Top of Study text

School rankings -> data manipulation

Some call it accountability.

But public ranking of schools based on specific data points will always result in some lying, cheating and manipulation, especially if there’s a monetary incentive.

The latest scandal is that of the now former dean of admissions the University of Illinois law school, Paul Pless, who attempted to scam the U. S. News and World Report annual law school rankings by including a group of early-admissions students without using their LSAT (law school entrance exam) scores in the report.

As the Chicago Tribune reports,

By admitting high-achieving students in their junior years, without a law school entrance exam, the students’ high GPAs would be included in the class profile but no test scores could potentially drag down the class.”That way, I can trap about 20 of the little bastards with high GPA’s that count and no LSAT score to count against my median. It is quite ingenious,” Pless boasted in a 2008 e-mail exchange…

The college’s strategic plans and annual reports focused on that ranking. Pless’ salary increases were tied to it.

We have just gone through the annual school report card media orgy. Who’s on first? What’s the worst? Yet these media rankings are based on state standardized tests, the ISATs, which have long been exposed as “dumbed-down.” The state designed these tests to yield falsely inflated results to meet the demands of the No Child Left Behind Act’s ridiculous adequate yearly progress targets.

Recently, Illinois identified 33 schools where there was significant test cheating.

Bottom of Study text

Decide whether each of these statements agrees with the text on school rankings, answering yes or no and quoting the words that settle it.
1. Paul Pless's salary increases had no connection to the ranking.
2. The ISATs are state standardized tests.
3. Illinois identified 53 schools with significant test cheating.

Top of Data

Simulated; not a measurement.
{"formula": "Pd6Ag2BAs", "space_group": "R-3", "property": "electric field gradients and quadrupole couplings", "method": {"name": "r²SCAN", "program": "dft", "known_error": "In our tests on 74 crystals, 83 quadrupole couplings of various elements lay typically 10% from the measured ones, and within 25% four times in five, though small ones can be far off."}, "notes": ["The gradients are for atoms at rest. Vzz is the tensor's principal value of largest size. A coupling is the size of eQVzz/h, for the isotope's tabulated quadrupole moment Q (Stone, IAEA, INDC(NDS)-0833, 2021)."], "caution": "Some of these results are doubtful; see the notes after them.", "values": {"sites": {"Pd": {"Vzz_1e21_V_per_m2": null}, "Ag": {"Vzz_1e21_V_per_m2": -2.65, "asymmetry": 0.02}, "B": {"Vzz_1e21_V_per_m2": -0.09, "asymmetry": 0.0, "isotope": "11B", "quadrupole_coupling_size_MHz": 0.087, "highest_NQR_line_MHz": 0.043}, "As": {"Vzz_1e21_V_per_m2": 8.18, "asymmetry": 0.01, "Vzz_axis": "along c (towards a neighbouring Ag)", "isotope": "75As", "quadrupole_coupling_size_MHz": 61.5, "highest_NQR_line_MHz": 30.7}}}, "structure": {"cell": {"a": 6.564, "c": 12.569}, "sites": [["Pd", "18f", 0.0417, 0.2723, 0.0982], ["Ag", "6c", 0, 0, 0.2877], ["B", "3a", 0, 0, 0], ["As", "3b", 0, 0, 0.5]], "relaxed_in": "r²SCAN", "starting_structure": "a calculated one from the Alexandria database"}, "ground_state": {"method": "r²SCAN", "program": "dft", "energy_above_hull_meV_per_atom": 46, "magnetic_order": "none"}, "notes_on_the_results": {"notes": ["In 10²¹ V/m², Vzz comes out as +2.01 (asymmetry 0.69) at Pd. That isn't given as a value, since it's what is left of large parts that cancel, on which our codes have disagreed.", "By Löwdin's projections, As's p orbital along the axis of Vzz holds 1.19 electrons, and the two across it 1.22 each on average. These counts move charge from anions to cations, so they compare only between sites with like neighbours, and to about 0.03 electron. In our tests an imbalance of under 0.2 electron followed the gradient poorly.", "At Ag and B, a coarser mesh of k-points may change the gradient by up to a quarter, or by 0.04 × 10²¹ V/m² where it is small.", "The remaining notes are on the crystal's structure and ground state.", "The crystal's relaxation began in space group P-1 with 10 atoms in the primitive cell, and ended within 0.03 Å of the higher symmetry of space group R-3."]}, "run_times": {"this_property": ["r²SCAN single point with electric field gradients, 2 runs (10 atoms): 36 s (11×11×11 k-mesh) and 95 s (2,704 k-points) on 16 vCPUs (AMD EPYC).", "r²SCAN single point (10 atoms, 640 k-points): 47 s on 16 vCPUs (AMD EPYC).", "Together these used 47 vCPU-minutes."]}}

Bottom of Data

(Response to this exercise)
1. No: "Pless’ salary increases were tied to it."
2. Yes: "state standardized tests, the ISATs"
3. No: "Illinois identified 33 schools where there was significant test cheating"